## Reading passage
Ultra City Smiths review: An ultra- great reason to subscribe to one more streaming service

Elephant Pictures/Stoopid Buddies Stoodios/AMC 'Ultra City Smiths'

You think you've got problems? Street Hustler Boy is so broke he has to rent pants. The Midnight Cowboy–looking streetwalker offers back-alley back scratches for $11 a pop. On a lean night, he hocks his jeans to pay for a flophouse bed. Then he needs more money to rent pants so he can make more money for tomorrow's flop.

Ain't that capitalism? As voiced by Damon Herriman, Justified's sweetest lunatic, the pants-less striver is troubled in a lovable way. "I know no one's buyin' what I'm sellin' anymore," he says. "My street name's Street Hustler Boy. I'm 42 now. I make no sense." A homeless back-itching hooker in a cowboy hat — and, like all the characters on Ultra City Smiths, Street Hustler Boy is also a repurposed baby doll brought to life via stop-motion.

Elephant Pictures/Stoopid Buddies Stoodios/AMC 'Ultra City Smiths'

All these words are crazy, but the wonderful AMC+ original comes from Steve Conrad. He's the best TV creator you've never heard of, unless you're a lucky soul who experienced Amazon's brilliant-but-short-lived Patriot or Epix's brilliant-but-shorter-lived Perpetual Grace, LTD. Now working with animation and a wild cast, Conrad turns Smiths into the ultra version of his uniquely soulful absurdity. And the dolls sing!

Ultra City is a dream of retro New York sleaze: corrupt politicians, plucky criminals, hard- and soft-boiled cops, pro wrestlers, a disco called Studio 254, matchy-matchy youth gangs. (The Nixons all wear Nixon masks, while the Baseball Bowies rock Aladdin Sane makeup and carry bats for non-sport pummeling.) Conrad co-directs every episode with David H. Brooks, and they're working with Stoopid Buddy Studios, the outfit behind Robot Chicken and M.O.D.O.K.

Any stop-motion project is a miracle for animation nuts, and Ultra puts its own distinctive spin on the format, with oddly expressive characters in dreamlike settings. The whole world looks busy yet desolate: the precise mood of a lonely subway ride. It's beautiful in a jagged-edge way, evoking multiple eras of urban arcana. The characters' stutter-y movements can be funny, moving, or mind-bending.

## Apply what you read
• A. According to the Ultra City Smiths review, who co-directs every episode with Steve Conrad?
• B. Why does Street Hustler Boy have to rent pants? Explain in one or two sentences, drawing on the Ultra City Smiths review.

## Extracted material
Q: What does PBEsol on r2SCAN+rVV10 geometries give for a shorted capacitor of polar (Pca21) Hf0.5Zr0.5O2 (111) between Ru(0001) electrodes (10 cation planes thick, ordered alloy, hcp Ru strained to fit the film, abrupt single-domain model, polarization counted from cubic fluorite) (remark: the same calculation in r2SCAN+rVV10 missed its lab check; includes any change in the interface's bonding)?
A: The change in the electron barrier on polarization switching (pointing away from the electrode minus toward it) is -0.20 eV.

Q: What does PBEsol on r2SCAN+rVV10 geometries give for a shorted capacitor of tetragonal (P4mm) KNbO3 (001) between VN(001) electrodes (17 cation planes thick, ending in NbO2, rock-salt VN strained to fit the film, abrupt single-domain model) (remark: the same calculation in r2SCAN+rVV10 missed its lab check; sensitive to the k-mesh; carriers spilled into the film in r2SCAN+rVV10, so barriers and fields reflect a pinned band edge, not the interface; includes any change in the interface's bonding)?
A: The change in the electron barrier on polarization switching (pointing away from the electrode minus toward it) is 0.03 eV.

Q: What does PBEsol with a finer k-mesh on r2SCAN+rVV10 geometries give for a shorted ZrO<sub>2</sub>-based FeCAP (Pca21 phase, (111) orientation) with Ni(111) electrodes (6 cation layers, mismatch taken up by straining the fcc Ni, abrupt interfaces, no domain walls, P = 0 taken at cubic fluorite) (remark: the same calculation in r2SCAN+rVV10 missed its lab check; includes any change in the interface's bonding)?
A: The change in the electron barrier on polarization switching (pointing away from the electrode minus toward it) is -0.05 eV.

Simulation summary

FeTiSnO6 (space group P-421m) by r2SCAN+U+rVV10 -> energy of the lowest non-ferromagnetic order relative to the ferromagnetic state -83.2 meV per magnetic atom
CuPdO2 (space group P2/m) by r2SCAN+U -> energy of the lowest non-ferromagnetic order relative to the ferromagnetic state -16 meV per magnetic atom
Au2RuO6 (space group C2/m) by DFT (r2SCAN) -> energy of the lowest non-ferromagnetic order relative to the ferromagnetic state -15 meV per magnetic atom
AuCr2SbO4 (space group R3) by r2SCAN+U+rVV10 -> energy of the lowest non-ferromagnetic order relative to the ferromagnetic state -53 meV per magnetic atom
V3Tc2O10 (space group P42/mnm) by r2SCAN+U -> energy of the lowest non-ferromagnetic order relative to the ferromagnetic state -9 meV per magnetic atom
Hf2Ti5 (space group R-3m) by DFT (r2SCAN) -> energy of the lowest non-ferromagnetic order relative to the ferromagnetic state -12 meV per magnetic atom
LiCa2Mn2P3 (space group Cmcm) by DFT (r2SCAN) -> energy of the lowest non-ferromagnetic order relative to the ferromagnetic state -375 meV per magnetic atom
BeV4O9 (space group P4/n) by r2SCAN+U -> energy of the lowest non-ferromagnetic order relative to the ferromagnetic state -34 meV per magnetic atom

Formula & Symmetry & Case & Method & DP constant for holes [eV] \\
\hline
BeCdSi2As4 & #82 & - & strained cells' levels (r2SCAN, without spin-orbit coupling) & 2.4 \\
ZnAlAsS & #160 & - & strained cells' levels (r2SCAN, without spin-orbit coupling) & 3.8 \\
SiSe (silicon monoselenide) & #36 & - & strained cells' levels (r2SCAN, without spin-orbit coupling) & 1.6 \\
Ba11(CN2)2N6 & #34 & temperature: 900, bands: hse06, carriers: holes, doping: 19 & strained cells' levels (r2SCAN, without spin-orbit coupling) & 0.8 \\
Sb2Te2S & #166 & - & strained cells' levels (r2SCAN, without spin-orbit coupling) & 5.8 \\
BeCdSi2P4 & #82 & - & strained cells' levels (r2SCAN, without spin-orbit coupling) & 2.4 \\
Ag2BeGeSe4 & #82 & - & strained cells' levels (r2SCAN, without spin-orbit coupling) & 2.2 \\
Ag2InGaTe4 & #82 & - & strained cells' levels (r2SCAN, without spin-orbit coupling) & 2.7 \\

{"formula": "Cl2MnN3SSe", "sg": "P-1, triclinic", "xc": "r2SCANh", "highest spin moment of any atom [Bohr magnetons]": 2.724}
{"formula": "MnNi6", "sg": "R-3m", "xc": "DFT-r2SCAN", "cell volume per atom [Å3/atom]": 11}
{"formula": "Cl", "sg": "I-43m", "xc": "HSE06+D3", "conduction-band effective mass [mₑ]": 1.11}
{"formula": "ordered Hg0.2Zn0.8Se0.2Te0.8", "sg": "Cm, monoclinic", "case": "at 4.5 GPa", "xc": "DFT-PBEsol", "cell volume per atom [Å3/atom]": 26}
{"formula": "Ti2SnSe6", "sg": "C2/m", "xc": "DFT-HSE06", "calculated band gap Eg [eV]": 0.5}
{"formula": "PbCdSn2S4", "sg": "Imma", "xc": "PET-OMat-S (machine-learned potential)", "lowest zone-centre optic mode frequency (negative when imaginary) [cm^-1]": -27.38}
{"formula": "CGe2MoWY2", "sg": "Cm, monoclinic", "case": "+3% uniaxial deformation along [001], cell otherwise fixed", "xc": "PET-OMAD-S (machine-learned potential)", "strain-induced change in total energy [meV/atom]": 8.686, "uniaxial tensile stress (negative in compression) [GPa]": 5.120}
{"formula": "Al3P2Sb", "sg": "Immm", "case": "on the lattice of Al3As2Sb", "xc": "DFT-PBEsol", "mean density of states in a window of roughly ±0.2 eV centred on EF [states/eV per atom]": 0.294}
{"formula": "AlCs2FH4", "sg": "P4/mmm, tetragonal", "xc": "HSE06+BSE", "lowest direct exciton binding energy [eV]": 1.026}
{"formula": "orthorhombic LaTiO3", "sg": "Pnma", "case": "+4.5% shear strain between [010] and [001]", "xc": "DFT-r2SCAN", "average nearest-neighbor distance [Å]": 2.101, "distance from lanthanum to the closest atom in its first coordination shell [Å]": 2.470, "distance from La to its farthest first-shell neighbor [Å]": 2.782}
{"formula": "ordered YIn0.5Al0.5N2", "sg": "C2/m, monoclinic", "xc": "DFT-PBEsol", "lowest zone-centre optic mode frequency (negative when imaginary) [cm^-1]": 110.5, "average electronic part of the relative permittivity": 8.329, "n_avg (long-wavelength limit, mean over directions)": 2.886}
{"formula": "AgAlO2", "sg": "P63/mmc", "case": "+1.2% biaxial strain in the (11-20) plane", "xc": "HSE06+BSE", "median ħω of optical transitions [eV]": 5.189}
{"formula": "HfV2N", "sg": "P4/nmm", "xc": "PET-OMat-S (machine-learned potential)", "bulk modulus B0 [GPa]": 201}
{"formula": "NiAs-type TiAs", "sg": "P63/mmc", "case": "at 8 GPa", "xc": "vdW-DF3-opt1", "density of electronic states g(E) within roughly 0.2 eV on either side of the Fermi level [states/eV per atom]": 0.768, "average Fermi velocity [10⁵ m/s]": 3.130}
{"formula": "ZnLa2Si", "sg": "Amm2", "xc": "BEEF-vdW", "average volume per atom [Å³/atom]": 26.8}
{"formula": "Ag2Al2Se2TeS", "sg": "P1", "case": "at 4 GPa", "xc": "r2SCAN", "a [Å]": 5.776, "b-axis lattice constant [Å]": 6.093, "cell parameter along the c axis [Å]": 6.717, "calculated density [g/cc]": 5.227, "mean nearest-neighbour distance [Å]": 2.378, "shortest S–neighbor distance in the first coordination shell [Å]": 2.245}
{"formula": "In4Au2Ni", "sg": "R-3m", "xc": "AM05", "remark": "doubtful: it includes the strain energy of another functional's geometry", "enthalpy of formation [eV/atom]": -0.16}
{"formula": "Sc5LaN6", "sg": "P-3m1", "xc": "r²SCAN+SOC", "average volume per atom [Å³/atom]": 12.4}
{"formula": "Zn2SbBr", "sg": "I-42d", "xc": "PBEsol", "remark": "without LO-TO splitting", "highest-frequency Γ mode without LO–TO splitting [1/cm]": 241}
{"formula": "ZrTl2Cl4IBr", "sg": "Cm", "xc": "r2SCAN", "highest Γ-point phonon frequency of the simulation cell [1/cm]": 307.3, "mixing enthalpy with respect to C2/m Tl2ZrCl4Br2 and C2/m Tl2ZrCl4I2 [meV/atom]": 2.549}
{"formula": "Ni2Co3Ru", "sg": "P3m1", "xc": "PET-OMat-S (machine-learned potential)", "elastic stiffness constant C44 [GPa]": 82.90, "νH": 0.286, "longitudinal wave velocity of the polycrystalline aggregate [km s⁻¹]": 5.832, "shear sound speed (polycrystalline) [km s⁻¹]": 3.190, "elastic-constant Debye temperature TD [K]": 469.7}
{"formula": "V2C", "sg": "R-3m", "xc": "HSE06", "remark": "without LO-TO splitting", "highest-frequency Γ mode without LO–TO splitting [1/cm]": 712}
{"formula": "Sr2Si2As3P", "sg": "C2", "xc": "HISS", "remark": "doubtful", "CBM effective mass [mₑ]": 0.38}
{"formula": "KNa2As", "sg": "R3m", "xc": "r2SCAN", "enthalpy of formation [eV/atom]": -0.48}
{"formula": "LuGeS", "sg": "P4/nmm", "xc": "r2SCAN", "phonon-induced electrical resistivity parallel to the basal plane at 300 K [uOhm cm]": 14.25, "phonon-limited resistivity along the c axis at 300 K [uOhm cm]": 258.3, "electron-phonon interaction constant lambda": 0.569, "electronic mean free path at T = 300 K [nm]": 7.720}
{"formula": "Ga2Si2O7", "sg": "C2/m", "case": "with the lattice vectors of In2Si2O7", "xc": "PBEsol+D3", "calculated band gap [eV]": 1.89}
{"formula": "Nb2C", "sg": "P-3m1", "case": "+1.6% equibiaxial strain in (10-10)", "xc": "MS-B86bl", "average volume per atom [Å³/atom]": 14.3}
{"formula": "CdHgZn2Se4", "sg": "P-42m", "case": "+4.5% shear strain between [110] and [001]", "xc": "PBEsol", "remark": "without LO-TO splitting", "highest-frequency Γ mode without LO–TO splitting [1/cm]": 205}
{"formula": "AlMg2AgS4", "sg": "I-42m", "xc": "PET-MAD-S 1.6 (machine-learned potential)", "enthalpy of formation [eV/atom]": -1.31}
{"formula": "Ba2GeO4", "sg": "I4/mmm", "xc": "HISS", "remark": "without LO-TO splitting", "highest-frequency Γ mode without LO–TO splitting [1/cm]": 572}
{"formula": "gamma-Mg2SiO4", "xc": "r2SCAN", "a [Å]": 8.062, "calculated density [g/cc]": 3.567, "mean nearest-neighbour distance [Å]": 1.778, "shortest Mg–neighbor distance in the first coordination shell [Å]": 2.063, "longest Mg bond length in the first coordination shell [Å]": 2.063, "measured": "a = 8.085 Å (spinel), density 3.56 g/cm³ (ringwoodite, calculated (X-ray) density, Mg end-member)"}
{"formula": "Sn2CdPbTe4", "sg": "P2/m", "case": "uniaxially strained by -1.6% along [001]", "xc": "PET-OMat-S (machine-learned potential)", "average volume per atom [Å³/atom]": 32.4}
{"formula": "Fe5Ga", "sg": "Cmmm", "case": "-1.6% biaxial strain in the (001) plane", "xc": "r2SCAN", "lowest optical phonon frequency at Γ (imaginary shown as negative) [1/cm]": 121.7}
{"formula": "ZrHfCN", "sg": "Pmn21", "xc": "PET-MAD-S 1.6 (machine-learned potential)", "lowest optical phonon frequency at Γ (imaginary shown as negative) [1/cm]": 57.06}
{"formula": "SrBa3SSe3", "sg": "Pmmm", "xc": "r²SCAN+D3(BJ)-ATM", "εs": 12.2}
{"formula": "Zn3MgTe4", "sg": "P-43m", "case": "+1.5% equibiaxial strain in (110)", "xc": "PBEsol", "average volume per atom [Å³/atom]": 29.8}
{"formula": "InCu4Co", "sg": "F-43m", "xc": "PET-OMat-S (machine-learned potential)", "remark": "not the ground state", "average volume per atom [Å³/atom]": 13.5}
{"formula": "Cu2LiNaBr4", "sg": "I222", "xc": "HSE06", "lowest optical phonon frequency at Γ (imaginary shown as negative) [1/cm]": 32.07}
{"formula": "In2ZnCu2Se4S", "sg": "Cm", "xc": "SevenNet-0 (machine-learned potential)", "Voigt–Reuss–Hill shear modulus [GPa]": 16.84, "VRH-averaged elastic modulus E [GPa]": 45.48, "highest Γ-point phonon frequency of the simulation cell [1/cm]": 266.8, "mixing enthalpy with respect to Cm Cu2ZnIn2S5 and Cm Cu2ZnIn2Se5 [meV/atom]": 0.825, "νH": 0.350, "longitudinal wave velocity of the polycrystalline aggregate [km s⁻¹]": 3.731}
{"formula": "PdOsSb", "sg": "F-43m", "xc": "HSE06", "density of electronic states g(E) within roughly 0.2 eV on either side of the Fermi level [states/eV per atom]": 0.393, "average Fermi velocity [10⁵ m/s]": 8.262, "Voigt–Reuss–Hill shear modulus [GPa]": 61.05, "VRH-averaged elastic modulus E [GPa]": 165.0, "elastic stiffness constant C11 [GPa]": 260.5, "elastic stiffness constant C12 [GPa]": 147.4}
{"formula": "Be2SrP2", "sg": "P-3m1", "xc": "PET-OMat-S (machine-learned potential)", "remark": "without LO-TO splitting", "highest-frequency Γ mode without LO–TO splitting [1/cm]": 508}
{"formula": "V2Ba2Se2OF2", "sg": "I4/mmm", "case": "uniaxially strained by +0.75% along [100]", "xc": "HSE06", "remark": "not the ground state", "calculated band gap [eV]": 1.66}
{"formula": "Ru2Ni", "sg": "P-3m1", "xc": "SG4", "density of electronic states g(E) within roughly 0.2 eV on either side of the Fermi level [states/eV per atom]": 1.397, "average Fermi velocity [10⁵ m/s]": 3.619, "Voigt–Reuss–Hill shear modulus [GPa]": 145.4, "VRH-averaged elastic modulus E [GPa]": 373.8, "elastic stiffness constant C11 [GPa]": 531.0, "elastic stiffness constant C12 [GPa]": 222.1}
{"formula": "Zr2InAl", "sg": "P4/mmm", "case": "+1% biaxial strain in the (100) plane, other dimensions held", "xc": "PET-MAD-S 1.6 (machine-learned potential)", "remark": "without LO-TO splitting", "highest-frequency Γ mode without LO–TO splitting [1/cm]": 301}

## Answers by item
• A. David H. Brooks.

• B. He is so broke that on a lean night he hocks his jeans to pay for a flophouse bed. He then has to rent pants so he can earn money for the next night's bed.